▶ **Goal of the exercise**
According to the passage on evolution and Agile, which part of the giraffe's heart helps to control the pressure in its head when the head is lowered?

▶ **Passage shown**

Evolution and Agile
Evolution is devoid of foresight. It has neither a strategy nor a plan. It is impossible to predict the next steps of the evolutionary process, not to say about preparing a more or less accurate development plan similar to the evolutionary one. If we try to guess the original intention and realize the true goal to build a logical chain that leads to the current reality, that’s the point where the false reasoning comes up. And that’s all to answer irrational questions, which simply should not be raised in general: about the sense of life and the purpose of existence.
Evolution is completely indifferent to the complexity obtained. Take, for example, a platypus. A poisonous waterfowl mammal that is close to reptiles by a number of attributes. It has a developed electroreception, lays eggs, is completely deprived of teeth. Platypus is an excellent example of a designed system, where each subsequent change was intended to meet immediate needs instead of following a clearly structured long-term plan. Nevertheless, as we can see, platypuses live and feel quite good.
Evolution doesn’t care about inconvenience if the main function is performed. The giraffe was created with a long neck not in vain — it helps the animal to interact optimally with tall trees. But the trouble is that when the giraffe puts his head down, the pressure in his head goes off scale, so the giraffe has the fifth valve in its heart that helps to control the pressure in the head when it is lowered.

▶ **Entries supplied**
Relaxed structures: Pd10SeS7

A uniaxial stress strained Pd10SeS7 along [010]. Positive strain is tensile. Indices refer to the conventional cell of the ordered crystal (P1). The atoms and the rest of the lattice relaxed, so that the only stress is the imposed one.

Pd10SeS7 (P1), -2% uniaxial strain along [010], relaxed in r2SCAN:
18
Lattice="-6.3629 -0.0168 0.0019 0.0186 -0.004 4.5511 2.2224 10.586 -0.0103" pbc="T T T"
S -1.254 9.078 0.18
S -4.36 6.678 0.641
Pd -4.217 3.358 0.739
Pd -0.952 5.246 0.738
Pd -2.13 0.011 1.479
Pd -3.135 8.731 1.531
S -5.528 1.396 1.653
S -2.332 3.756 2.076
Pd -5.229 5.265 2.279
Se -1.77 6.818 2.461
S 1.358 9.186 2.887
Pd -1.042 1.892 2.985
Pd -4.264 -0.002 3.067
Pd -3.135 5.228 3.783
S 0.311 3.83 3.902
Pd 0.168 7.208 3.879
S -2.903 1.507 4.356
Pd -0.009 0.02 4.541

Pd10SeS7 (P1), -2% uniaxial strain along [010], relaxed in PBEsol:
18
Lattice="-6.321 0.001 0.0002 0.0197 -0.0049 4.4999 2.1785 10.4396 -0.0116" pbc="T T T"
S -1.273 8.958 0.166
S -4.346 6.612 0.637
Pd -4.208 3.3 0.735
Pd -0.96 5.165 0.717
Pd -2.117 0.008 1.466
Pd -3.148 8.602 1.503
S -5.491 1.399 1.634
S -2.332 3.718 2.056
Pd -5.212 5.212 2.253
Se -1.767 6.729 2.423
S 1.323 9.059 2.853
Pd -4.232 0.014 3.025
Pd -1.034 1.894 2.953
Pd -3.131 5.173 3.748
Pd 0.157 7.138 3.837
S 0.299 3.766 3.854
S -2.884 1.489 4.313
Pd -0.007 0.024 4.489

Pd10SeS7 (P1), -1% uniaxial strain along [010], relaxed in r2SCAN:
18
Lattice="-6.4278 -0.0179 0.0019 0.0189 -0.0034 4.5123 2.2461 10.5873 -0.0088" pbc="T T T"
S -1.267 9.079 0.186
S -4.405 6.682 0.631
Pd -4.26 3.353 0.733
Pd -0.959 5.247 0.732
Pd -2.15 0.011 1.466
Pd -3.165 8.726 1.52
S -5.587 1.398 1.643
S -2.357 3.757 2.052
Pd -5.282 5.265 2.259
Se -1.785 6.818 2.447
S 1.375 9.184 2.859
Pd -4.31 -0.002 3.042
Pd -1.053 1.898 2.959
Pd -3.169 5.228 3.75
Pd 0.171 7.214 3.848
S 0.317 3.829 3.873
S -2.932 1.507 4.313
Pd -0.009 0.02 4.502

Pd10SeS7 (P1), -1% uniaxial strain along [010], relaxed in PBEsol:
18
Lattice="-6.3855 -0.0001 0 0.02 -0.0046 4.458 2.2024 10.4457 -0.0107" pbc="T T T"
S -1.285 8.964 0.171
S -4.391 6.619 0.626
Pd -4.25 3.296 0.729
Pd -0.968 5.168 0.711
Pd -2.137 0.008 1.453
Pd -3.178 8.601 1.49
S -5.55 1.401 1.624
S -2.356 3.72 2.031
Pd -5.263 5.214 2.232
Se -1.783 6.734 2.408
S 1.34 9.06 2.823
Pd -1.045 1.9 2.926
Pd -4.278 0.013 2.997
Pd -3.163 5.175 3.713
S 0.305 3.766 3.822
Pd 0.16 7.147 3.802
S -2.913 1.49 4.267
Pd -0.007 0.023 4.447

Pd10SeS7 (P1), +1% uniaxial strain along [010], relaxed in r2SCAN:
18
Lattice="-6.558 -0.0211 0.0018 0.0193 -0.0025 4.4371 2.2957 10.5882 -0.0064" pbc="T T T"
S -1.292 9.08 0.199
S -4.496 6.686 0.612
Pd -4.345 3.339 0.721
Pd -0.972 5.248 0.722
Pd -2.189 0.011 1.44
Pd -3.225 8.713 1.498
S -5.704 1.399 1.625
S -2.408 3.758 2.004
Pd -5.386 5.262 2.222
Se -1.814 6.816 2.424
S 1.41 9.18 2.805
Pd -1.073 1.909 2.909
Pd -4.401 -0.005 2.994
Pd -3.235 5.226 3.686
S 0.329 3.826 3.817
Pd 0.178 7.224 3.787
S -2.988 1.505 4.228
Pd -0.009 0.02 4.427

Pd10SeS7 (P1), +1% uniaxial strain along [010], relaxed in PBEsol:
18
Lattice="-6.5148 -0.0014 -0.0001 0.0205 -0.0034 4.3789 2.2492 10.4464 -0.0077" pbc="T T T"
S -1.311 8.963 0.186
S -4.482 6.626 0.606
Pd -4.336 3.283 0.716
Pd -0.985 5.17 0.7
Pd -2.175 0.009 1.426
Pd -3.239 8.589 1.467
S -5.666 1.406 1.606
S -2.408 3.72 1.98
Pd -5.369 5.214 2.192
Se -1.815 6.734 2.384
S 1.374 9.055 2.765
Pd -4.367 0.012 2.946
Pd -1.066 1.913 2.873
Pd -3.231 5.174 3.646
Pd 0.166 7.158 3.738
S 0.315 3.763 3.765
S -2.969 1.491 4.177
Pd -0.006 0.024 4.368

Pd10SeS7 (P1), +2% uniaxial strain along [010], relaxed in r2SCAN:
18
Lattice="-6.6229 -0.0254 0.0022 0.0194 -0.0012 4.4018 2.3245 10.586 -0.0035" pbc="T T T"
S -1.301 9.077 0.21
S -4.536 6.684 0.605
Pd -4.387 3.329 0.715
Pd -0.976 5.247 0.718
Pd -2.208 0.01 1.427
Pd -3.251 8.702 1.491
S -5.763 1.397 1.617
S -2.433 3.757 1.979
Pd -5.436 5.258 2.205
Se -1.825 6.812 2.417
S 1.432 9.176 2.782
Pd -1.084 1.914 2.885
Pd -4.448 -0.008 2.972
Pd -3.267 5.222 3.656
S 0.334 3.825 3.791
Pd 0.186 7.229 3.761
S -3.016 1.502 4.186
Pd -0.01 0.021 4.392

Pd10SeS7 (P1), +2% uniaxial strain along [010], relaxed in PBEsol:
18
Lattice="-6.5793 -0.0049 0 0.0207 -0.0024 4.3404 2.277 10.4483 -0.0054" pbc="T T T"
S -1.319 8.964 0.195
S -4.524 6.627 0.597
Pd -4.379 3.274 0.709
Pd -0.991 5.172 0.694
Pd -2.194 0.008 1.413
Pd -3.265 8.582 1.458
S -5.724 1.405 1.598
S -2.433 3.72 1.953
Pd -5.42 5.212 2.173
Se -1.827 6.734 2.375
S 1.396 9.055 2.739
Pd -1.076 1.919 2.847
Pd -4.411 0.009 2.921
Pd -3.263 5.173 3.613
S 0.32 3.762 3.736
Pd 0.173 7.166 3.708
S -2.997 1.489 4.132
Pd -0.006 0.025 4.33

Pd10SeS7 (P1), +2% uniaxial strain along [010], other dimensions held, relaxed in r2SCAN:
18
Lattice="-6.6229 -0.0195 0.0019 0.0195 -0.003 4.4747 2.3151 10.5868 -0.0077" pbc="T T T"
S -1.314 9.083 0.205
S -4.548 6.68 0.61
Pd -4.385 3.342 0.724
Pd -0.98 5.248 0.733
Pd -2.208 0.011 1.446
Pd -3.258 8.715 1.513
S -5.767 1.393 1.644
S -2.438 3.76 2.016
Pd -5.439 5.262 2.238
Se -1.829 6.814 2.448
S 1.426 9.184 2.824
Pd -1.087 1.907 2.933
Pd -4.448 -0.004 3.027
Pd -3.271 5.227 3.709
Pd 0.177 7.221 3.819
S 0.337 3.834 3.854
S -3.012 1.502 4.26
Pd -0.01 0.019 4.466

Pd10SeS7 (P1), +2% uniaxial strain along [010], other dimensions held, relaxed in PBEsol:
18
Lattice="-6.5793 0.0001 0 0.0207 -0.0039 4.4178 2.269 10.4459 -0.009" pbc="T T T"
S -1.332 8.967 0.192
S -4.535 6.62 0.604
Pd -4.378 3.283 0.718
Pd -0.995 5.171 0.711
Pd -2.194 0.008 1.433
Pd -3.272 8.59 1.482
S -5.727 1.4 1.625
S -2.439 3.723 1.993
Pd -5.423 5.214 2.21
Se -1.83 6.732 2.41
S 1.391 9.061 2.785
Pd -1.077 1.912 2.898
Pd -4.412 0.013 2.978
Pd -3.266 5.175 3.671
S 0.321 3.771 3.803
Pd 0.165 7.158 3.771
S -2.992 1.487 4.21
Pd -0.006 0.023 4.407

▶ **Your solution**
The fifth valve.